Some people are so lucky that it defies all reasonable attempts to explain it away by chance, such as winning a major lottery five times, and conversely some are highly unlucky such as a man being struck by lightning seven times over a 35-year period. To create a lucky environment for yourself, Dr. Gallenberger advises getting into a mindset that emphasizes happiness in the present moment, and then recognizing the abundance in your life, and the things you have to be grateful for, and how fortunate you are because of this.
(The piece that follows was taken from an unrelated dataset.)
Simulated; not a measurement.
{"formula": "Cu2In", "space_group": "Fd-3m", "property": "optical response and colour of a metal", "method": {"name": "r²SCAN", "program": "dft", "known_error": "In our tests on 21 metals, its reflectance near 633 nm missed the measured one by 4 percentage points in the median, but by 19 to 28 in copper, TiN and AuAl₂, and in an earlier test by 38 in VN."}, "notes": ["The spectrum is that of independent particles, without local fields or spin–orbit coupling. The free electrons' damping isn't calculated, but taken as 0.1 eV. The transitions between bands are smeared by 0.1 eV, and their lifetimes, which would smooth peaks and dips, are left out.", "A reflectance is a flat surface's at normal incidence, and the colour is that of its mirror reflection in daylight. They and ε are means over polarisations. The film is free-standing and has that mean ε, and the sunlight is AM1.5G. The sphere is far smaller than the wavelength, and a value for a range is a mean over photon energy.", "r²SCAN puts the filled d bands of Cu too high, so any transitions from them begin too low, in a true metal by some tenths of an eV.", "The lowest plasmon is taken as the first energy at which ε₁ rises through zero with an ε₂ under 2, or under 5 if that zero is sharp. The strongest peak of energy loss can lie far higher. Over 8 eV ε₁ often grazes zero, so the plasmon can be many eV wide, and another zero could have counted. Its energy hasn't been tested against measurement."], "structure": {"origin_choice": 2, "cell": {"a": 7.051}, "sites": [["Cu", "16c", 0, 0, 0], ["In", "8b", 0.375, 0.375, 0.375]], "relaxed_in": "r²SCAN", "starting_structure": "a calculated one from the Alexandria database"}, "values": {"unscreened_plasma_energy_of_free_electrons_eV": 6.5, "lowest_plasmon_eV": 13.26, "interband_onset_eV": null, "reflectance_percent": {"450 nm": 71, "550 nm": 69, "633 nm": 73, "650 nm": 75}, "permittivity_at_633_nm": {"ε1": -18, "ε2": 20}, "interband_ε2": {"0.5 eV": 50, "0.75 eV": 22, "1 eV": 32, "1.25 eV": 63, "1.5 eV": 58, "2 eV": 20, "3 eV": 9.4, "5 eV": 6.8}, "plasmonic_quality_−ε1/ε2_at_633_nm": 0.87, "colour_CIELAB": {"L*": 87, "a*": 1, "b*": -1, "C*": 1}, "sunlight_absorbed_by_an_opaque_piece_percent": 27, "daylight_through_a_10_nm_film_percent": 18, "absorption_of_a_small_sphere_in_water_um2_per_um3": {"400 to 700 nm": 12, "700 to 1350 nm": 2.5}, "mean_interband_ε2_from_800_to_2500_nm": 44}, "ground_state": {"method": "r²SCAN", "program": "dft", "energy_above_hull_meV_per_atom": 3, "magnetic_order": "none"}, "notes_on_the_results": {"notes": ["The mean ε₁ first rises through zero at 0.97 eV, but with an ε₂ of 34 that is too damped to count as a plasmon. The lowest zero that is sharp, or has little loss, is the plasmon at 13.26 eV.", "Up to 8 eV, the mean ε₂ of the transitions between bands has local peaks of 70 at 1.4 eV and 8.7 at 4.1 eV. It is already over 1 at 0.3 eV, the lowest energy that is looked at, so no onset is given. A clear window, in which it stays under 1 just above the plasmon, is looked for only where the plasmon lies under 5 eV.", "The absorption of a small sphere of it in water has no strong, clear peak between 0.5 and 5 eV, but rises to 78 μm² per μm³ by 5 eV. The sphere's plasmon needs ε₁ near −3.5 and a small ε₂."]}, "run_times": {"this_property": ["r²SCAN single point with independent-particle optics (6 atoms, 9×9×9 k-mesh, 80 bands, k·p interpolation between the k-points): 32 s on 4 vCPUs (AMD EPYC)."]}}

It's also helpful to clear any feeling that it is somehow bad to be lucky, or that you do not deserve to be lucky.
In the latter half, author, activist and world traveler, Jake Ducey, who at age 23 has become a spokesperson for the millennial generation, addressed his work encouraging people to search out meaning in their lives and discover and develop new ways to create positive change in the world. "I believe the greatest form of activism is purpose," he said, "and when we're living lives that are centered in something that we stand for, that's when change can occur." When enough people are centered in their purpose, and what matters to them, that's when corporations will start changing their policies and become more worker & environment friendly, he suggested.
In Ducey's latest work, he looked at the commonalities of some of the most successful and influential people. Like everyone else, they faced failures and rejections, but were courageous, and employed actionable strategies to go after their goals and dreams, he outlined. Millennials have become disillusioned with the education process (and being saddled with debt), as well as the political system, and ongoing wars, and are looking for another way. Ducey advocated for the dismantling of the Federal Reserve, and the WTO, and the creation of a WEO-- the World Environmental Organization.